Instructions to follow. Count the lines below that contain the word "Immm", and give only that number.

Dataset entries
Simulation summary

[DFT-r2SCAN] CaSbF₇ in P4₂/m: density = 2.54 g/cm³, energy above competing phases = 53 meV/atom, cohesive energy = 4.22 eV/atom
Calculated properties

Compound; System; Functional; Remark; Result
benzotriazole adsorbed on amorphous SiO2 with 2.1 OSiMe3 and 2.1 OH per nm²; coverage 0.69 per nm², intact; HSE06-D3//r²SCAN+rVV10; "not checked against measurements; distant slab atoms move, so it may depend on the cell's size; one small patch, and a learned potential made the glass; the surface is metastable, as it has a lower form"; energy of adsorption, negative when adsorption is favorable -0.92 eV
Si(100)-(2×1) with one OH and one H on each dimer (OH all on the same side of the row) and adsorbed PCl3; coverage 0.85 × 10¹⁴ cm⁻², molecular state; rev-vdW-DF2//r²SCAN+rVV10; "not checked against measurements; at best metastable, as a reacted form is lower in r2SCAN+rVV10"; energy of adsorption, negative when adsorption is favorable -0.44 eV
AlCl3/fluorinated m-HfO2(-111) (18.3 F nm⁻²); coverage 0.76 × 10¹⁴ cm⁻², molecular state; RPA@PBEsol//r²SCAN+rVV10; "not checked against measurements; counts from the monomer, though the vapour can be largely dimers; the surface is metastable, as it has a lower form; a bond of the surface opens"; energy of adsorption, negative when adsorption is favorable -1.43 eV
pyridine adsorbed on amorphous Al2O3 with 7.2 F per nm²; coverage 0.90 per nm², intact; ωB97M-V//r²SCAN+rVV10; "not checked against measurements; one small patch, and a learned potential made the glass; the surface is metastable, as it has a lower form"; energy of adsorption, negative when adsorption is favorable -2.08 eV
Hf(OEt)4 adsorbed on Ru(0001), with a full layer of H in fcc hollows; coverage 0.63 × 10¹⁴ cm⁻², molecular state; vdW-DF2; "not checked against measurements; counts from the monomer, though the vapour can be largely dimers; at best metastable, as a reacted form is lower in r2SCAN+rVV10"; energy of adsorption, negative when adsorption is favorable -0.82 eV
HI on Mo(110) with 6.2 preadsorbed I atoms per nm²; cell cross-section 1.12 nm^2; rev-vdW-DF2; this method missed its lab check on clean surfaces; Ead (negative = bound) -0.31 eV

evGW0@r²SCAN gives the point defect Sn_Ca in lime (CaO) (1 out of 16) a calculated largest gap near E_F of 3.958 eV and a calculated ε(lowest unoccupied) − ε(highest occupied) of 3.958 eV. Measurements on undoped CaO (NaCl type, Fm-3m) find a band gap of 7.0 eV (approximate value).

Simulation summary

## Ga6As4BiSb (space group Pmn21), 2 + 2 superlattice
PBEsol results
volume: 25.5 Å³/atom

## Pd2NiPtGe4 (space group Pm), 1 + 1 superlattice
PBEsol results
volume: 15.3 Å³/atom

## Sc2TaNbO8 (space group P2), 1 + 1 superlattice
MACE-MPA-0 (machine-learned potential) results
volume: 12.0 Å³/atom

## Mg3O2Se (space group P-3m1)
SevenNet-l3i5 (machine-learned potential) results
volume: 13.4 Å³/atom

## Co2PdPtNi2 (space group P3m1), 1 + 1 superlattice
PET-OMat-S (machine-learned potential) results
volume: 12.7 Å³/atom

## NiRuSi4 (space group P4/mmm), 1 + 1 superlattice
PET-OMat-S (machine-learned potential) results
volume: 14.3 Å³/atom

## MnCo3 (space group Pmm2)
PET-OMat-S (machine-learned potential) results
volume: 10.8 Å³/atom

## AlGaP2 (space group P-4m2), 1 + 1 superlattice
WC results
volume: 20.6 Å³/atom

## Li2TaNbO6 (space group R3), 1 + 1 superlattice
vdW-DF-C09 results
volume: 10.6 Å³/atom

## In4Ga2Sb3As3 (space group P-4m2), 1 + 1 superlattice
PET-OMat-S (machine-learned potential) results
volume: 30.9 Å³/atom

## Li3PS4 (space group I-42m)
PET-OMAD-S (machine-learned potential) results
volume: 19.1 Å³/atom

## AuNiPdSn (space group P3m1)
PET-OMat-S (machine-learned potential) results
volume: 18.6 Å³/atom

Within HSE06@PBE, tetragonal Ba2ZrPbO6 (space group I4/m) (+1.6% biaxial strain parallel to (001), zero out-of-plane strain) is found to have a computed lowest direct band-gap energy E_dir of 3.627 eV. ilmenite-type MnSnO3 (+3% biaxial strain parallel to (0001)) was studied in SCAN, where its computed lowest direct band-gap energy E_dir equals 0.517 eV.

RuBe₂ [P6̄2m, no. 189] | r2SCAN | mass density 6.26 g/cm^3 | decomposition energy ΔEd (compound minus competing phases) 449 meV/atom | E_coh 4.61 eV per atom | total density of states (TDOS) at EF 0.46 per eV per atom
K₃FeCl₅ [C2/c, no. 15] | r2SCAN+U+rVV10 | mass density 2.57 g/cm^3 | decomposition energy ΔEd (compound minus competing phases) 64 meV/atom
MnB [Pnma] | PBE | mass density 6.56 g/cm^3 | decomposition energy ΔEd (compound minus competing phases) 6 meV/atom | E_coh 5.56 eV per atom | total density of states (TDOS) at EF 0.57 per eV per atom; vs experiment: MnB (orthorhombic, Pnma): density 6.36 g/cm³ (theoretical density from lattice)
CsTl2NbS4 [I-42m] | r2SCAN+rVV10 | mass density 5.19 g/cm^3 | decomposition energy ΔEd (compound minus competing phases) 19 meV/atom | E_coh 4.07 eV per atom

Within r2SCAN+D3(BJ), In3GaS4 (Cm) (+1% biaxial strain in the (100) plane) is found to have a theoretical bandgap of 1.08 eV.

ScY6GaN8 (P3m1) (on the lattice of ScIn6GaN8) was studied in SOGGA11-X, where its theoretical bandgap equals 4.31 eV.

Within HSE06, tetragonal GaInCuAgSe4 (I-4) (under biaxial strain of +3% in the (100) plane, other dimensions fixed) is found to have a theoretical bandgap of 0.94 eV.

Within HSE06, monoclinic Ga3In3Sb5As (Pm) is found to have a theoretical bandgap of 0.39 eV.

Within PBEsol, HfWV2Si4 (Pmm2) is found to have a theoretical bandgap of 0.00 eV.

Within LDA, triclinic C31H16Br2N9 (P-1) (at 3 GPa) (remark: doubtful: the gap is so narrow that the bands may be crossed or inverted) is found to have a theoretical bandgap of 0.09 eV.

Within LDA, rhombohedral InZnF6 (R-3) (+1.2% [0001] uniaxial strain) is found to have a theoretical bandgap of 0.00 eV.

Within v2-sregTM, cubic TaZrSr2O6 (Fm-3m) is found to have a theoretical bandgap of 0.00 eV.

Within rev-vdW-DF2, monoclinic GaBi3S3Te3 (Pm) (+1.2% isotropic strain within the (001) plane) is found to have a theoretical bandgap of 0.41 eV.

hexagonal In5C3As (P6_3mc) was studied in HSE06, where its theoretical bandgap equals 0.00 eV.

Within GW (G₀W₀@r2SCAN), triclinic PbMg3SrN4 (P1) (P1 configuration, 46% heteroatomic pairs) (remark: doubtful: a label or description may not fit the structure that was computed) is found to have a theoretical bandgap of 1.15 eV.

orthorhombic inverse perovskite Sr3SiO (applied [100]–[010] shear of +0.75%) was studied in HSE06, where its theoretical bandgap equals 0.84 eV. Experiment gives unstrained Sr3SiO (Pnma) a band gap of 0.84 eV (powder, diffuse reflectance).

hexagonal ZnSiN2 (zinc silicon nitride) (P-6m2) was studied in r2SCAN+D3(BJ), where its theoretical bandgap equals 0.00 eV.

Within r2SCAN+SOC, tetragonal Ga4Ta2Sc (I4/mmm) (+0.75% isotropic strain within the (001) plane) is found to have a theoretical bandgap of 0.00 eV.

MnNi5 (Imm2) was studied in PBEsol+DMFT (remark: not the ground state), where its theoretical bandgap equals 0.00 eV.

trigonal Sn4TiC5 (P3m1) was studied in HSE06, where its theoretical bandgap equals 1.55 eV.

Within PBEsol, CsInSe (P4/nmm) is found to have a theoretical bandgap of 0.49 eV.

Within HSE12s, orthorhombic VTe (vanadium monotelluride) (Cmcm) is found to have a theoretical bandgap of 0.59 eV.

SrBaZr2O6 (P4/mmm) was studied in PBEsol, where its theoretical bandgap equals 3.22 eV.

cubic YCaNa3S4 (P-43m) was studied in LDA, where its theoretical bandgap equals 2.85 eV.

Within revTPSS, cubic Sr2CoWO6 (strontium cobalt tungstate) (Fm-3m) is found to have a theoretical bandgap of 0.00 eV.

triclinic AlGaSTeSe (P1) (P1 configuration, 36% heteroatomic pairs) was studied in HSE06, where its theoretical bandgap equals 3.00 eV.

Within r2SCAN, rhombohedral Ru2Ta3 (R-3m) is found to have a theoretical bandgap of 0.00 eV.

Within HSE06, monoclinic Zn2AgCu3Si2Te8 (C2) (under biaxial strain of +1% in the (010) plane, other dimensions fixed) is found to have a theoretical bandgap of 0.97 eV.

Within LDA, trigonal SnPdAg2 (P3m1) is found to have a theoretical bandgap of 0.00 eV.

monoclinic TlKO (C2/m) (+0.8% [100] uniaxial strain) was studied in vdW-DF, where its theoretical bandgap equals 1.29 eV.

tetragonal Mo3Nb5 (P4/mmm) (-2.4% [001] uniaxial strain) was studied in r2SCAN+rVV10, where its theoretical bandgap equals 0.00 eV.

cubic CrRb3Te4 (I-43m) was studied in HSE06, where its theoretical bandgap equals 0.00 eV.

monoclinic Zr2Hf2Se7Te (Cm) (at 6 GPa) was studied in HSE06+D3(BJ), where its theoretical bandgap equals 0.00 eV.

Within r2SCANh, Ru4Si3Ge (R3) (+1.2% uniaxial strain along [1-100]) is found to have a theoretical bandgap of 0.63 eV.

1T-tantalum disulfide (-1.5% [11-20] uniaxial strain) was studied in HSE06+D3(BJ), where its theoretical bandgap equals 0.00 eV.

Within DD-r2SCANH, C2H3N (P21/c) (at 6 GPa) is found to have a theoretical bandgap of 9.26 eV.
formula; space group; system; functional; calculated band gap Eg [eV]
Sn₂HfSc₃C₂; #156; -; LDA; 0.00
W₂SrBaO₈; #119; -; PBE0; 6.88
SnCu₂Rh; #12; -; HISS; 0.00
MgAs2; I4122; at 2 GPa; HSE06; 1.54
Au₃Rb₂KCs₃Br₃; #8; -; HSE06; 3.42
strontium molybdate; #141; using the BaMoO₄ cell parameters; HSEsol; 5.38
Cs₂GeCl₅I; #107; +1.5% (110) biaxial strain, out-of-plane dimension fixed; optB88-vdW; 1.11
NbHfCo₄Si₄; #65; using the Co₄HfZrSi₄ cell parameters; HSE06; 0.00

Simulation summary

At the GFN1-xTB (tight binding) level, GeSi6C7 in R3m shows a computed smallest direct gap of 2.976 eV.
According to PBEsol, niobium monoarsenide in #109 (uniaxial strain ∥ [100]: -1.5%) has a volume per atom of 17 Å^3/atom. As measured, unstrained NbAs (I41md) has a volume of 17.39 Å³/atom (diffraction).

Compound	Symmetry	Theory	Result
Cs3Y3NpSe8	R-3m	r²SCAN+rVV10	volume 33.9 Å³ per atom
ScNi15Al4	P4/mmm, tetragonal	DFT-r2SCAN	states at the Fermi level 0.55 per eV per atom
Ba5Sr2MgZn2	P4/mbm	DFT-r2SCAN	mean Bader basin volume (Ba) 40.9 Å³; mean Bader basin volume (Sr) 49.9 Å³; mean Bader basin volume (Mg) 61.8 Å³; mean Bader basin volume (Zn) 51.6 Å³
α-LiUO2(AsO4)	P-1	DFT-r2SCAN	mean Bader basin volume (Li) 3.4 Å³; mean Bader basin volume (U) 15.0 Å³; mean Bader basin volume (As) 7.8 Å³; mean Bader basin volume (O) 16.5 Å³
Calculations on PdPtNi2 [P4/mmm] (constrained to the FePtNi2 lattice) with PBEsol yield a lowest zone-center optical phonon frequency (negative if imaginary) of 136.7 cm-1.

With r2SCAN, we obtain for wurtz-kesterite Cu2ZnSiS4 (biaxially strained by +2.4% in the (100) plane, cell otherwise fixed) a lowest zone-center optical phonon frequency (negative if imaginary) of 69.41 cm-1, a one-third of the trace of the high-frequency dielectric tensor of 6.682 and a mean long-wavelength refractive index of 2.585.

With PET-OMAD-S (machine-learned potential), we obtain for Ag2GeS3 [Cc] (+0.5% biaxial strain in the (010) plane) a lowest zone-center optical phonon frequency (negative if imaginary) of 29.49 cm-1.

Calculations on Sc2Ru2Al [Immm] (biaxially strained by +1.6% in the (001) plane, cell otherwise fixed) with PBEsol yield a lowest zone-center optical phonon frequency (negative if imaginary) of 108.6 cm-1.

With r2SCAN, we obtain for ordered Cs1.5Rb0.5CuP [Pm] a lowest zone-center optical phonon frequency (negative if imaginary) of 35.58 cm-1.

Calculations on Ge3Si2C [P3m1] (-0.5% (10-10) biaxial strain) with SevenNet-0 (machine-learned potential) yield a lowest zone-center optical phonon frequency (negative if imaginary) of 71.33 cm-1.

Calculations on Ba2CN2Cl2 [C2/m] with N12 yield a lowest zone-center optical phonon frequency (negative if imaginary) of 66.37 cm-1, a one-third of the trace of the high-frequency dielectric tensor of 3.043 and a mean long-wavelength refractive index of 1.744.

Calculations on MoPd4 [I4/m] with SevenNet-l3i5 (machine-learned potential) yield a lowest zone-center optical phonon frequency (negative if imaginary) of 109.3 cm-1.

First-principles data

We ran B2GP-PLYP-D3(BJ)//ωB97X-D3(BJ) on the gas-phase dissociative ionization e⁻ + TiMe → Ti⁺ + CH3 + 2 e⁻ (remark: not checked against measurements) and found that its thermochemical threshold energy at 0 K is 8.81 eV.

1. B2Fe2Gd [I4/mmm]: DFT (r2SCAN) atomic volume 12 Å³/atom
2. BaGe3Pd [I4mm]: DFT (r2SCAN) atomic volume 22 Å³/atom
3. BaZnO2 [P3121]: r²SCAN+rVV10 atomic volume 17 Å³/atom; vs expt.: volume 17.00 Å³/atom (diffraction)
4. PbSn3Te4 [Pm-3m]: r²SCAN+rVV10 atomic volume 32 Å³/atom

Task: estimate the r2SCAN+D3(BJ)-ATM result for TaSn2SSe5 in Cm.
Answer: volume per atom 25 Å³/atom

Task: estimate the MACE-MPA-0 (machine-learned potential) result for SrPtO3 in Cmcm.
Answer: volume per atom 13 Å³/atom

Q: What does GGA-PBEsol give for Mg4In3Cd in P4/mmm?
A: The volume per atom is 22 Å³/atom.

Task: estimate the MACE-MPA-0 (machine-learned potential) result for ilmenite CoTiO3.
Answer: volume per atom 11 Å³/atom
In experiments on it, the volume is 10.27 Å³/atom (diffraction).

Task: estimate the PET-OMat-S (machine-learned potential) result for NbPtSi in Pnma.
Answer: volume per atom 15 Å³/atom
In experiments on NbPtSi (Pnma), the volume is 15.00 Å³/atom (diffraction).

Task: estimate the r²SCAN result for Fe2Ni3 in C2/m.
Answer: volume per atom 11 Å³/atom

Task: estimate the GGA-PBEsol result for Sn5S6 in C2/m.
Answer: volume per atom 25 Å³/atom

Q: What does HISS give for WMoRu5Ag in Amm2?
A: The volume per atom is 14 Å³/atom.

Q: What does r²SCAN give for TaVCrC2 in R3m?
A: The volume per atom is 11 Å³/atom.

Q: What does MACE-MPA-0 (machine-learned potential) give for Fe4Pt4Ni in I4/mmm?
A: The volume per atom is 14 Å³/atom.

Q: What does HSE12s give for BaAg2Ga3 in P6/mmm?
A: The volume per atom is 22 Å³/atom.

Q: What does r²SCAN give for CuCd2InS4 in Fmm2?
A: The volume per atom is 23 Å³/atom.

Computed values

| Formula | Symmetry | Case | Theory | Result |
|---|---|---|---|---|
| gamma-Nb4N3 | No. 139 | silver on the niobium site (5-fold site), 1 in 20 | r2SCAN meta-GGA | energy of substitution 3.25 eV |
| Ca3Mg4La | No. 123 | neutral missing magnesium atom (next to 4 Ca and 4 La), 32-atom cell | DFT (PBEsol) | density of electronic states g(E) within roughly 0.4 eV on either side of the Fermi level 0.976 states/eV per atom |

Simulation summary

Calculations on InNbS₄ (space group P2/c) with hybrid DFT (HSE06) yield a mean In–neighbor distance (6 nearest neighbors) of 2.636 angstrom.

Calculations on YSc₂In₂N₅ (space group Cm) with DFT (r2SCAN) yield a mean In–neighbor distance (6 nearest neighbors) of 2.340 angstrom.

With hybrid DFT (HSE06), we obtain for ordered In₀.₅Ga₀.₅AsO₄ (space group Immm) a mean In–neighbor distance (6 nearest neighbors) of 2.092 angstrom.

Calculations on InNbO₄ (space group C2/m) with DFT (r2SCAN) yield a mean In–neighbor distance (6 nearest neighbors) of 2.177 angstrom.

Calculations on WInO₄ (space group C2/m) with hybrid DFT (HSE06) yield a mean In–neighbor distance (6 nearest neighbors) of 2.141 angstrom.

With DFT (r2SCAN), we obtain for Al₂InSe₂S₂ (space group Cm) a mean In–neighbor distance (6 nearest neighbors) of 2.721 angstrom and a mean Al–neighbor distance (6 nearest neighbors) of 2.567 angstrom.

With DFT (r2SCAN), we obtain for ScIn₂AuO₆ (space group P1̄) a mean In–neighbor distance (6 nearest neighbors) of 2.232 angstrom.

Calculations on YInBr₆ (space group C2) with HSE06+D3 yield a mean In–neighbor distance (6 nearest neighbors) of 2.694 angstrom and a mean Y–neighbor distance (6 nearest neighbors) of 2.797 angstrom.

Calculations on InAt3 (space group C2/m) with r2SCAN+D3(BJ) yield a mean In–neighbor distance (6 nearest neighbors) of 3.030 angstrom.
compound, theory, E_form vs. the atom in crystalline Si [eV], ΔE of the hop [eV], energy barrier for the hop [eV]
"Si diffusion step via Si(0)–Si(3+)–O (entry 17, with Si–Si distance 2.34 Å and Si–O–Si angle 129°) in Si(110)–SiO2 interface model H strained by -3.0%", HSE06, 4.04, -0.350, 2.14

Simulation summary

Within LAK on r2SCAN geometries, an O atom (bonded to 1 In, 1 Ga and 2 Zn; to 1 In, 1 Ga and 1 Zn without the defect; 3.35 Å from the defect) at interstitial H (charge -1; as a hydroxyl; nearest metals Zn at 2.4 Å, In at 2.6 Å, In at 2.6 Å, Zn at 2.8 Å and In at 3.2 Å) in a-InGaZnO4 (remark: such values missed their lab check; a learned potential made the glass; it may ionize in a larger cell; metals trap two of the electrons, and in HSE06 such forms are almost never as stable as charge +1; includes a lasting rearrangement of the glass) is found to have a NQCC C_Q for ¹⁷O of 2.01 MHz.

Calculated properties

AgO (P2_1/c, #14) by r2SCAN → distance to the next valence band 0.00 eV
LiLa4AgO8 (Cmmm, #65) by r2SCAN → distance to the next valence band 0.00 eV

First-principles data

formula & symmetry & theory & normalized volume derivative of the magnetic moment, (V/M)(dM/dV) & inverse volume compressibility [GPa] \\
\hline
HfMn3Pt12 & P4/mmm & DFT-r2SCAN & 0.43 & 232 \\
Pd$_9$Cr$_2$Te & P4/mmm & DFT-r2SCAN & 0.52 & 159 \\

The answer. 2